This past spring during New York Amory Week I found myself locked out of my Brooklyn sublet. Calling on another friend in town from San Francisco, I was happy to discover him and a new acquaintance at a local watering hole across town at three in the morning. He had shared a cab from Chelsea with a stranger who turned out to be Amanda Browder, the current New York bureau chief for Bad at Sports. The three of us talked shop (unrecorded) into the morning hours. At one point Amanda pointed out William Powhida across the bar, stating (yelling actually), “He is making the most important art right now!” This occurred several times, confirming her sincerity.
I wanted to return to his work and some of the topics discussed that morning with the audience here on Open Space, so I emailed Amanda and asked what made Powhida’s work so interesting, appealing, and most importantly — IMPORTANT.
The following is an exchange of a few emails:
Amanda Browder: I like Powhida! I am super-interested in how the art world has made him our representative for the “underground Brooklyn-based artist.” The NY Times has used him as a voice of opinion on the Brooklyn Museum character, and Jerry Saltz has adored his work by making him one of his “fav aritsts” in a past year’s Best of NYC for New York Magazine. Go, Powhida! My question is, can an artist who challenges the art scene which keeps him afloat maintain an upward trajectory? Will he have to make a change in 3 years to update his look (à la Madonna)!? I hope not, at the same time I wonder how challenging his work is when there is a sense of excitement when you see your face/name/haircut in any of his drawings … is there a similarity between being in his work and seeing your name in the NY Times (disclaimer* I am in one of his drawings, and have helped in a show him and Jennifer Dalton put together at the Winkleman Gallery. The show was called #class) … AND do Jerry Saltz, Zach Feuer, Dana Schutz, etc. feel more “underground” when they are seen in his drawings? Does Powhida facilitate that? And does it need to be via “fine art”?
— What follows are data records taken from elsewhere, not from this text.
{"compound": "Ca6HfS8(1 0 0) surface", "space_group": "Fm-3m", "method": "ML-r²SCAN", "ionization energy [eV]": 5.3}
{"compound": "YSbS3(0 0 1) surface", "space_group": "Pnma", "method": "ML-r²SCAN", "ionization energy [eV]": 6.1}
{"compound": "CoMnB2O5", "space_group": "P-1", "system": "(001) surface", "method": "ML-r²SCAN", "ionization energy [eV]": 4.8}
{"compound": "K3TaPo4(1 0 0) surface", "space_group": "I-43m", "method": "ML-r2SCAN+rVV10", "ionization energy [eV]": 5.0}
{"compound": "NaSr4LaIr2O12", "space_group": "R-3m", "system": "(01-12) surface", "method": "ML-r²SCAN", "ionization energy [eV]": 3.7}
{"compound": "Ni3As2O8(1 1 1) surface", "space_group": "P4332", "method": "ML-r²SCAN", "ionization energy [eV]": 5.9}
{"compound": "TlSn2Cl5(1 0 2) surface", "space_group": "I4/mcm", "method": "ML-r²SCAN", "ionization energy [eV]": 6.7}
{"compound": "GePN3", "space_group": "P21", "system": "(20-1) surface", "method": "ML-r²SCAN", "ionization energy [eV]": 6.8}
{"compound": "Al4Si3O12", "space_group": "C2/m", "system": "(110) surface", "method": "ML-r²SCAN", "ionization energy [eV]": 7.6}
{"compound": "La3InSe6(1 1 0) surface", "space_group": "Cmc21", "method": "ML-r²SCAN", "ionization energy [eV]": 5.2}
{"compound": "Rb2AsTe2(0 1 0) surface", "space_group": "P212121", "method": "ML-r2SCAN+rVV10", "ionization energy [eV]": 3.8}
{"compound": "KLi3B4O8(0001) surface", "space_group": "R-3", "method": "ML-r²SCAN", "ionization energy [eV]": 4.9}
{"compound": "La2ZrS5(2 1 0) surface", "space_group": "Pnma", "method": "ML-r²SCAN", "ionization energy [eV]": 5.6}
{"compound": "CaZnSiO4(0 4 1) surface", "space_group": "Cmcm", "method": "ML-r²SCAN", "ionization energy [eV]": 5.6}
{"compound": "InAl2N3", "space_group": "Cmc21", "system": "(100) surface", "method": "ML-r²SCAN", "ionization energy [eV]": 5.7}
{"compound": "SrPbSi2O6(0 1 0) surface", "space_group": "Cmcm", "method": "ML-r²SCAN", "ionization energy [eV]": 5.0}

# Properties predicted by machine learning for materials that may not exist (not calculations)

Calculations on Zn-site Al (AlZn) in ordered ZnSn₀.₅Si₀.₅P₂ (I4̄) with ML-hybrid DFT (HSE06) (remark: further charges may be stable) yield an ε(+1/0) − E_v of 1.9 eV.
With ML-r²SCAN+rVV10 with HSE06 band edges, we obtain for a Se-on-Sr antisite defect (SeSr) in Sr₂CaMgSe₄ (strontium calcium magnesium selenide) (P2/m) (remark: further charges may be stable) an ε(+1/0) − E_v of 0.6 eV.
With ML-DD-RSH-CAM, we obtain for N on O's site in Ca2PdO4 (Pbam) (remark: further charges may be stable) an ε(+1/0) − E_v of 0.9 eV.
Calculations on Cs-site La (LaCs) in Cs₂MgH₄ (cesium magnesium hydride) (I4/mmm) with ML-hybrid DFT (HSE06) (remark: further charges may be stable) yield an ε(+1/0) − E_v of 3.5 eV.
Calculations on Br on O's site in ZnSn(BO3)2 (R-3) with ML-DD-RSH-CAM (remark: further charges may be stable) yield an ε(+1/0) − E_v of 6.1 eV.
Calculations on Ni-site Os (OsNi) in Ta₂Ni₃S₈ (tantalum nickel sulfide) (Pbam) with ML-hybrid DFT (HSE06) (remark: further charges may be stable) yield an ε(+1/0) − E_v of 0.7 eV.
Calculations on Sc-site Zr (ZrSc) in CuScS₂ (copper scandium sulfide) (P3m1) with ML-DD-RSH-CAM (remark: further charges may be stable) yield an ε(+1/0) − E_v of 1.8 eV.
Calculations on Se-site Br (BrSe) in MgSe (magnesium selenide) (P6₃mc) with ML-r²SCAN+rVV10 with HSE06 band edges (remark: further charges may be stable) yield an ε(+1/0) − E_v of 3.6 eV.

Brion Nuda Rosch: You ask some pertinent questions. I feel someone like Powhida will be challenged to reinvent his work at some point (he already has), and that may very well come from his own artistic pressure within his process more so than outside factors. That is to say, these movements in process are natural and due to one set of factors (internal or external), shifts occur. Someone like Powhida will do that gracefully, we may not even notice till looking back and the art world will accept his progression with open arms. Artists, critics, curators, and directors will continue to look for themselves in his work because they are naturally narcissistic (or in the very least interested in how others perceive them). Yes, seeing your name or your haircut in a piece by Powhida is similar to seeing your name in the New York Times, but I can also look towards our tendencies to check in on how many people liked or commented on our wall post (disclaimer* I have done this, and I have also “liked” Amanda Browder “posts” as she has done the same for me). On a grander scale, Mark Zuckerberg has made an interesting interactive art piece with his project called Facebook. In part it has formed into a dysfunctional meeting ground for the art world. I say “dysfunctional” because I am still not sure of its value in actual terms of productivity. I wish I could honestly say that my assistant has been spending time on Facebook sharing links and making witty comments like “I just farted,” but that has all been me! My assistant is actually working the studio! (disclaimer* I do not actually have an assistant.) Can you tell me more about #class at Winkleman Gallery, as I feel this is the example of Powhida moving forward and reinventing his work. Bringing his lists and drawings into a meeting place examining “the way art is made and seen in our culture and to identify and propose alternatives and/or reforms to the current market system.” How productive were these exchanges? Was the honest intent to be productive or was it more a work of art unfolding as a happening? Maybe both?
Amanda Browder: Facebook is a location for the art world that more people need to talk about. Jerry Saltz champions the use of Facebook as his own personal subconscious chatter list. Using Facebook as a platform for “art conversation” I think can be good and annoying. First it seems as if the posts are closer to what I imagine should be on Twitter. Quick, lighthearted, ill-researched, and off-the-cuff. I feel like when we started Bad at Sports podcast we were hoping to create this type of conversation … but under the umbrella of familiar discussion over a beer or coffee. In the written form on Facebook I feel like it reads like a text message, “LOL! OMG I love that Dan Colen show at Gagosian! He, and the work, are H.O.T!” It saddens me a little. In relationship to this is the word accessibility. Facebook opens up the place for us to chat more and have open conversations. We all are ABLE to connect with Jerry’s inner daily thoughts, but in my feeling we are inundated by so much information that this endless chatter thins our thoughts and makes for less credible new ideas. But how can I judge?! We are doing the exact same thing via the blog. You say potato, I say Basquiat! I think where Powhida falls into this is that he is channelling the ego/celebrity construction of these figures that chatter in the art world. Maybe even giving them a few boundaries to think about as they balloon in popularity. If you have a chance to see the new Brooklyn Rail paper, there are two new drawings by Powhida, representing the “Game” of the New York art world, [that] allow you the viewer to follow the tumultuous art-life possibilities. Roll the dice! It’s all about chance and luck.